Use grep to find patterns, as well as simple strings
Patterns are expressed as regular expressions
Certain punctuation characters have special meanings
For example this might be a better way to search for Nancy's entry in the password file:

$ grep 'ˆnancy' /etc/passwd

The caret (ˆ) anchors the pattern to the start of the line
- In the same way, $ acts as an anchor when it appears at the end of a string, making the pattern match only at the end of a line

Some regexp special characters are also special to the shell, and so need to be protected with quotes or backslashes
We can match a repeating pattern by adding a modifier:

$ grep -i 'continued\.*'

Dot (.) on its own would match any character, so to match an actual dot we escape it with \
The * modifier matches the preceding character zero or more times
Similarly, the \+ modifier matches one or more times

Multiple subpatterns can be provided as alternatives, separated with \|, for example:

$ grep 'fish\|chips\|pies' food.txt # first method
$ grep -E 'fish|chips|pies' food.txt    # second method

$ grep -i '\(cream\|fish\|birthday\) cakes' delicacies.txt

$ grep '[Jj]oe [Bb]loggs' staff.txt

Any single character from the class matches; and ranges of characters can be expressed as 'a-z'

egrep runs grep in a different mode
- Same as grep -E
Special characters don't have to be marked with \
- So \+ is written +, $...$ is written (...), etc
- In extended regexps, \+ is a literal +

sed reads input lines, runs editing-style commands on them, and writes them to stdout
sed uses regular expressions as patterns in substitutions. sed regular expressions use the same syntax as grep
For example, to used sed to put # at the start of each line:

$ sed -e 's/ˆ/#/' < input.txt > output.txt

sed has simple substitution and translation facilities, but can also be used like a programming language

a.

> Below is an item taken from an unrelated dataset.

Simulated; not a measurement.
{"material": "amorphous SiO₂/largely crystalline HfO₂ with an oxide layer of 75% V and 25% Sc", "family": "dipole layers between amorphous silica and largely crystalline hafnia", "design": {"dopant": "V", "codopant": "Sc", "share": 25}, "added_cations_1e14_per_cm2": {"Sc": 1.81, "V": 5.44}, "method": "Learned potentials made this structure. NEP89 quenched the two films, and PET-MAD relaxed them, and then, with every mass set to 25 u, melted the middle of the stack at 5000 K, held it at 3200 K for 4.5 ps, cooled it to 1400 K in 9 ps and then to 100 K, and relaxed it. r²SCAN at 500 eV (PAW, Γ point, dipole correction) then relaxed it for up to 12 steps, towards 0.12 eV/Å. Atoms tagged 0 stayed where the potentials put them, and those tagged 2 moved as one body. The undoped stacks' and crystalline oxides' values were calculated beforehand in the DFT code, with the same PAW files. A threshold shift is the vacuum step of a blank, which is the same stack with a layer of HfO₂, less this stack's.", "check_against_measurements": "This method missed its check: for six elements, differences between mean shifts were 0.32 V off, where 0.25 was allowed and predicting no change gives 0.44. That supports a large change's direction, and not its size. The other quantities are unchecked. Measured with Sc alone, in other stacks: −0.05 V for a whole film of its oxide, with fixed charge taken out (Adachi et al., ECS Transactions 11(4), 157, 2007). No measured shift was compared for V.", "limits": "There is no silicon channel, gate metal or fixed charge, and the layer was put at the interface by hand. The potentials have no explicit long-range electrostatics. PET-MAD's energies favour large dipoles more than r²SCAN's do, so it probably exaggerates differences between layers. The slab's free faces can set its gap. The melt's height is fixed by an assumed volume for each oxide, which the added thickness mostly repeats.", "note": "This is one small glass. Its step scatters from glass to glass by 0.6 to 1.2 V, depending on the layer, so only the mean of many is a prediction. A state's shares are as the DFT code divides it among the atoms, and another division would give other shares.", "zero_of_the_shifts": "The blank only adds HfO₂ to HfO₂, which should shift nothing, yet its vacuum step lies 0.26 ± 0.05 V from that of the stack with no layer, for an unknown cause. So the zero of these shifts is unsure by about that much, and those from the blank were mostly more negative than the measured ones. This layer's mean shift is negative from the blank and positive from the stack with no layer, so the calculation doesn't show which way it moves a threshold.", "threshold_shift_of_all_cells_V": {"mean": -0.127, "standard_error": 0.072, "cells": 121, "mean_from_the_stack_with_no_layer": 0.141}, "r2SCAN": {"vacuum_step_hafnia_less_silica_eV": -2.897, "slab_gap_eV": 0.541, "highest_filled_state_shares": {"Si": 0.05, "O": 0.95, "Hf": 0.0, "V": 0.0, "Sc": 0.0}, "lowest_empty_state_shares": {"Si": 0.0, "O": 0.2, "Hf": 0.04, "V": 0.76, "Sc": 0.0}, "threshold_shift_V": 1.114, "largest_force_left_eV_per_angstrom": 0.082, "dopants": {"Sc": {"effective_coordination_number": 4.23, "oxygen_bond_angstrom": 2.044, "share_of_its_oxygens_on_Si": 0.33, "share_of_its_oxygens_on_Hf": 0.33}, "V": {"effective_coordination_number": 3.88, "oxygen_bond_angstrom": 1.721, "share_of_its_oxygens_on_Si": 0.17, "share_of_its_oxygens_on_Hf": 0.54}}, "Si_O_Si_bridges": 45, "oxygens_on_one_Si": 7, "O_O_bonds": 0}, "structure_from_the_learned_potentials": {"cell_angstrom": [10.5, 10.5, 30.0], "elements": "Si Si Si O O Si O Si O O O O O Si O Si O Si O O O Si O O Si O O O O O Si Si Si O Si Si O Si O O O O Si O Si O O O O O Si Si O O O Si Si O O O Si O O Si O O O O O O O O O O Hf O Hf Hf Hf O O Hf O O O O O O Hf Hf O Hf Hf O O Hf Hf O O Hf Hf Hf O O O Hf O Hf O Hf Hf O O O O O Hf O O Hf O O O O O O O O O O Hf O O O O O Hf O O Hf O O O Hf V O O V O O O O V O V O V O O O O O Sc V Sc O O O O O", "tags": "01111111100001010101110111110010001100111110011111000000000100001001011121112222112112211221212212122121211122121112112211112121121122212122222111111111111111111111111111", "positions_angstrom": [[6.223, 4.49, 6.682], [5.526, 4.626, 9.492], [8.659, 2.272, 11.02], [2.928, 3.801, 13.919], [9.375, 6.64, 13.009], [2.545, 5.425, 9.942], [1.157, 4.658, 9.556], [1.894, 0.788, 13.749], [3.03, 2.705, 16.672], [4.187, 0.811, 6.031], [7.568, 8.087, 6.133], [6.368, 3.982, 8.21], [7.666, 4.291, 5.934], [5.492, 5.991, 13.893], [9.73, 7.758, 7.614], [4.418, 0.773, 12.138], [4.166, 2.169, 8.225], [9.716, 0.103, 13.004], [9.373, 4.705, 7.868], [9.585, 1.366, 11.983], [4.621, 9.732, 12.596], [4.172, 8.287, 11.955], [4.89, 8.663, 6.486], [0.314, 1.894, 16.648], [9.193, 7.778, 11.878], [6.322, 5.871, 10.063], [7.935, 7.34, 10.988], [6.609, 9.335, 10.606], [3.679, 10.112, 8.325], [10.27, 10.38, 7.342], [7.262, 10.332, 9.564], [9.988, 9.17, 8.355], [6.169, 7.696, 6.942], [6.127, 0.39, 8.507], [6.463, 7.6, 10.181], [6.038, 3.308, 12.141], [9.416, 6.224, 5.584], [9.2, 7.764, 6.079], [9.496, 3.287, 10.096], [1.824, 5.935, 14.442], [4.735, 7.198, 13.118], [2.214, 6.934, 9.499], [1.498, 8.152, 10.274], [8.571, 9.499, 9.032], [10.389, 3.931, 8.881], [4.871, 7.704, 10.664], [7.726, 1.27, 10.223], [5.534, 3.456, 10.637], [3.912, 4.915, 9.23], [0.085, 7.837, 11.024], [9.216, 4.729, 6.238], [3.746, 9.859, 6.705], [6.428, 7.874, 8.565], [5.076, 3.48, 6.076], [2.205, 9.547, 6.164], [0.645, 10.102, 6.008], [0.906, 2.618, 6.339], [0.977, 9.071, 8.976], [0.717, 1.18, 5.536], [2.711, 5.383, 11.58], [3.995, 2.358, 6.605], [5.842, 6.102, 6.643], [2.51, 2.918, 6.213], [4.596, 0.791, 8.988], [4.34, 0.88, 10.545], [0.59, 2.769, 7.959], [10.373, 3.712, 5.662], [2.59, 8.538, 11.476], [10.183, 8.895, 5.313], [6.722, 7.62, 16.388], [9.427, 8.481, 18.704], [5.62, 4.585, 13.058], [9.723, 4.653, 22.865], [7.15, 6.054, 14.358], [4.162, 4.678, 19.494], [4.706, 5.946, 15.324], [0.974, 0.518, 23.158], [6.223, 8.426, 24.254], [2.719, 3.18, 24.257], [6.223, 9.9, 22.865], [1.024, 8.606, 20.543], [8.384, 4.902, 19.145], [6.222, 1.928, 22.672], [3.985, 5.165, 17.486], [2.748, 0.583, 18.934], [4.471, 1.883, 24.63], [0.973, 1.888, 24.63], [4.469, 0.679, 20.92], [6.1, 2.065, 20.492], [9.723, 3.182, 24.257], [2.724, 9.903, 22.871], [9.62, 2.008, 20.485], [6.22, 3.178, 24.256], [8.012, 5.995, 20.79], [0.973, 7.136, 24.63], [9.726, 8.431, 24.259], [5.027, 6.872, 17.282], [2.723, 1.93, 22.671], [8.018, 8.548, 20.795], [4.473, 0.516, 23.156], [4.47, 5.764, 23.15], [7.966, 9.988, 19.32], [6.226, 7.176, 22.668], [1.223, 4.782, 17.321], [7.969, 1.883, 24.628], [2.082, 0.792, 16.971], [5.96, 5.968, 18.965], [2.791, 1.887, 20.545], [7.974, 7.133, 24.624], [0.972, 5.769, 23.154], [6.209, 7.391, 20.498], [0.969, 4.33, 24.683], [8.022, 5.4, 17.122], [9.274, 3.62, 14.918], [5.208, 2.99, 18.626], [4.471, 4.324, 24.678], [9.893, 7.482, 20.571], [10.08, 6.106, 18.976], [9.729, 1.932, 22.673], [2.724, 8.428, 24.257], [0.797, 10.261, 13.139], [7.752, 3.29, 12.063], [6.317, 8.616, 18.859], [7.903, 0.824, 21.048], [7.971, 4.326, 24.679], [3.902, 8.369, 17.738], [9.725, 9.903, 22.87], [6.283, 0.63, 19.051], [7.721, 3.244, 20.047], [6.222, 4.65, 22.865], [4.601, 9.908, 18.931], [2.286, 3.631, 19.562], [4.474, 7.131, 24.623], [2.722, 7.18, 22.67], [9.734, 7.182, 22.671], [8.409, 10.04, 17.035], [7.972, 5.765, 23.152], [0.953, 1.262, 21.036], [2.72, 4.652, 22.868], [7.973, 0.514, 23.157], [4.475, 9.573, 24.682], [7.971, 9.575, 24.682], [0.975, 9.578, 24.687], [2.596, 7.461, 20.672], [1.06, 4.974, 18.925], [0.381, 4.303, 12.692], [5.681, 2.772, 15.857], [10.073, 2.144, 15.14], [4.467, 3.251, 20.934], [0.923, 6.054, 21.114], [2.509, 0.267, 15.125], [10.126, 3.753, 19.464], [4.728, 2.281, 17.03], [4.454, 6.022, 21.034], [9.671, 9.002, 17.082], [8.959, 9.265, 12.57], [7.918, 6.595, 15.904], [4.441, 0.558, 17.078], [0.939, 2.118, 14.115], [2.967, 1.252, 12.673], [0.702, 9.721, 16.947], [9.345, 7.586, 15.956], [9.048, 4.778, 13.18], [1.935, 4.898, 13.113], [2.934, 4.716, 15.777], [5.535, 1.855, 12.672], [9.518, 0.742, 19.081], [9.23, 0.717, 14.477], [2.481, 6.115, 19.177], [4.35, 8.514, 20.482]]}, "structure_after_r2SCAN": {"cell_angstrom": [10.5, 10.5, 30.0], "elements": "Si Si Si O O Si O Si O O O O O Si O Si O Si O O O Si O O Si O O O O O Si Si Si O Si Si O Si O O O O Si O Si O O O O O Si Si O O O Si Si O O O Si O O Si O O O O O O O O O O Hf O Hf Hf Hf O O Hf O O O O O O Hf Hf O Hf Hf O O Hf Hf O O Hf Hf Hf O O O Hf O Hf O Hf Hf O O O O O Hf O O Hf O O O O O O O O O O Hf O O O O O Hf O O Hf O O O Hf V O O V O O O O V O V O V O O O O O Sc V Sc O O O O O", "tags": "01111111100001010101110111110010001100111110011111000000000100001001011121112222112112211221212212122121211122121112112211112121121122212122222111111111111111111111111111", "positions_angstrom": [[6.223, 4.49, 6.682], [5.498, 4.608, 9.469], [8.602, 2.293, 10.966], [2.783, 3.814, 13.82], [9.338, 6.684, 13.028], [2.538, 5.436, 9.879], [1.145, 4.672, 9.55], [1.788, 0.753, 13.69], [2.633, 2.732, 16.567], [4.187, 0.811, 6.031], [7.568, 8.087, 6.133], [6.368, 3.982, 8.21], [7.666, 4.291, 5.934], [5.31, 5.915, 13.857], [9.73, 7.758, 7.614], [4.404, 0.725, 12.143], [4.166, 2.169, 8.225], [9.658, 0.096, 12.873], [9.373, 4.705, 7.868], [9.534, 1.406, 11.932], [4.597, 9.684, 12.605], [4.119, 8.256, 11.947], [4.89, 8.663, 6.486], [-0.046, 1.947, 16.555], [9.184, 7.754, 11.821], [6.279, 5.844, 10.073], [7.933, 7.272, 10.951], [6.62, 9.311, 10.61], [3.679, 10.112, 8.325], [10.27, 10.38, 7.342], [7.252, 10.311, 9.556], [9.988, 9.17, 8.355], [6.169, 7.696, 6.942], [6.127, 0.39, 8.507], [6.455, 7.578, 10.172], [5.971, 3.268, 12.099], [9.416, 6.224, 5.584], [9.2, 7.764, 6.079], [9.47, 3.316, 10.09], [1.649, 5.919, 14.353], [4.548, 7.134, 13.124], [2.233, 6.947, 9.437], [1.49, 8.132, 10.239], [8.571, 9.499, 9.032], [10.389, 3.931, 8.881], [4.875, 7.687, 10.689], [7.684, 1.269, 10.199], [5.454, 3.428, 10.606], [3.892, 4.904, 9.178], [0.09, 7.744, 10.989], [9.216, 4.729, 6.238], [3.746, 9.859, 6.705], [6.428, 7.874, 8.565], [5.076, 3.48, 6.076], [2.205, 9.547, 6.164], [0.645, 10.102, 6.008], [0.906, 2.618, 6.339], [0.977, 9.071, 8.976], [0.717, 1.18, 5.536], [2.674, 5.414, 11.528], [3.995, 2.358, 6.605], [5.842, 6.102, 6.643], [2.51, 2.918, 6.213], [4.596, 0.791, 8.988], [4.31, 0.845, 10.552], [0.59, 2.769, 7.959], [10.373, 3.712, 5.662], [2.558, 8.521, 11.451], [10.183, 8.895, 5.313], [6.312, 7.704, 16.243], [8.87, 8.538, 18.684], [5.502, 4.513, 13.038], [9.062, 4.7, 22.814], [6.952, 6.093, 14.274], [3.514, 4.692, 19.424], [4.529, 5.818, 15.298], [0.313, 0.565, 23.107], [5.562, 8.474, 24.204], [2.058, 3.227, 24.206], [5.562, 9.948, 22.814], [0.406, 8.615, 20.5], [7.704, 4.931, 19.123], [5.561, 1.975, 22.621], [3.486, 5.288, 17.448], [2.196, 0.578, 18.864], [3.81, 1.93, 24.579], [0.312, 1.936, 24.579], [3.834, 0.7, 20.902], [5.456, 2.067, 20.444], [9.061, 3.229, 24.206], [2.063, 9.95, 22.82], [8.961, 2.047, 20.43], [5.558, 3.226, 24.206], [7.395, 6.021, 20.797], [0.312, 7.184, 24.58], [9.065, 8.478, 24.208], [4.671, 6.909, 17.241], [2.062, 1.978, 22.621], [7.377, 8.572, 20.738], [3.811, 0.564, 23.106], [3.809, 5.812, 23.099], [7.366, 10.0, 19.247], [5.565, 7.224, 22.617], [0.604, 4.761, 17.269], [7.307, 1.931, 24.577], [1.646, 0.786, 16.874], [5.479, 5.926, 18.969], [2.148, 1.883, 20.478], [7.312, 7.181, 24.573], [0.311, 5.817, 23.103], [5.61, 7.394, 20.46], [0.308, 4.378, 24.632], [7.457, 5.441, 17.077], [9.078, 3.607, 14.706], [4.65, 3.02, 18.588], [3.81, 4.372, 24.627], [9.271, 7.495, 20.522], [9.42, 6.114, 18.93], [9.068, 1.98, 22.622], [2.062, 8.476, 24.206], [0.742, 10.275, 12.948], [7.673, 3.299, 11.997], [5.741, 8.547, 18.751], [7.259, 0.834, 20.993], [7.31, 4.373, 24.628], [3.421, 8.336, 17.601], [9.064, 9.95, 22.819], [5.659, 0.603, 19.004], [7.081, 3.265, 20.053], [5.561, 4.697, 22.814], [4.009, 9.861, 18.833], [1.658, 3.613, 19.47], [3.813, 7.179, 24.573], [2.06, 7.227, 22.619], [9.072, 7.23, 22.62], [7.906, 10.055, 16.936], [7.31, 5.812, 23.102], [0.303, 1.286, 20.974], [2.058, 4.7, 22.817], [7.311, 0.562, 23.106], [3.814, 9.62, 24.631], [7.31, 9.622, 24.632], [0.314, 9.626, 24.636], [1.962, 7.453, 20.609], [0.406, 4.962, 18.844], [0.278, 4.297, 12.556], [5.302, 2.723, 15.876], [9.886, 2.15, 14.973], [3.814, 3.258, 20.86], [0.278, 6.079, 21.071], [2.184, 0.14, 15.108], [9.466, 3.756, 19.387], [4.285, 2.252, 17.002], [3.809, 6.034, 20.963], [9.193, 9.058, 17.065], [8.917, 9.264, 12.427], [7.527, 6.65, 15.867], [3.931, 0.537, 17.03], [0.837, 2.097, 14.06], [2.985, 1.214, 12.758], [0.231, 9.769, 16.956], [8.971, 7.604, 15.979], [8.944, 4.832, 13.033], [1.809, 4.909, 12.99], [2.688, 4.727, 15.652], [5.53, 1.807, 12.654], [8.862, 0.794, 19.015], [9.149, 0.658, 14.358], [1.833, 6.098, 19.125], [3.728, 8.508, 20.389]]}, "run_times": ["melt and quench of 2 cells with the learned potential PET-MAD, 64 runs (170 atoms): 3,135 to 6,532 s each on 4 vCPUs (AMD EPYC).", "r²SCAN relaxation, 127 runs (170 atoms): 95 to 1,466 s each on 16 vCPUs (AMD EPYC, Intel Xeon).", "HSE06 single point, 4 runs (170 atoms): 606 to 835 s each on 16 vCPUs (AMD EPYC)."]}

Use grep to find information about the HTTP protocol in the file /etc/services.
b. Usually this file contains some comments, starting with the # symbol. Use grep with the -v option to ignore lines starting with # and look at the rest of the file in less.
c. Add another use of grep -v to your pipeline to remove blank lines (which match the pattern ˆ$).
d. Use sed (also in the same pipeline) to remove the information after the / symbol on each line, leaving just the names of the protocols and their port numbers.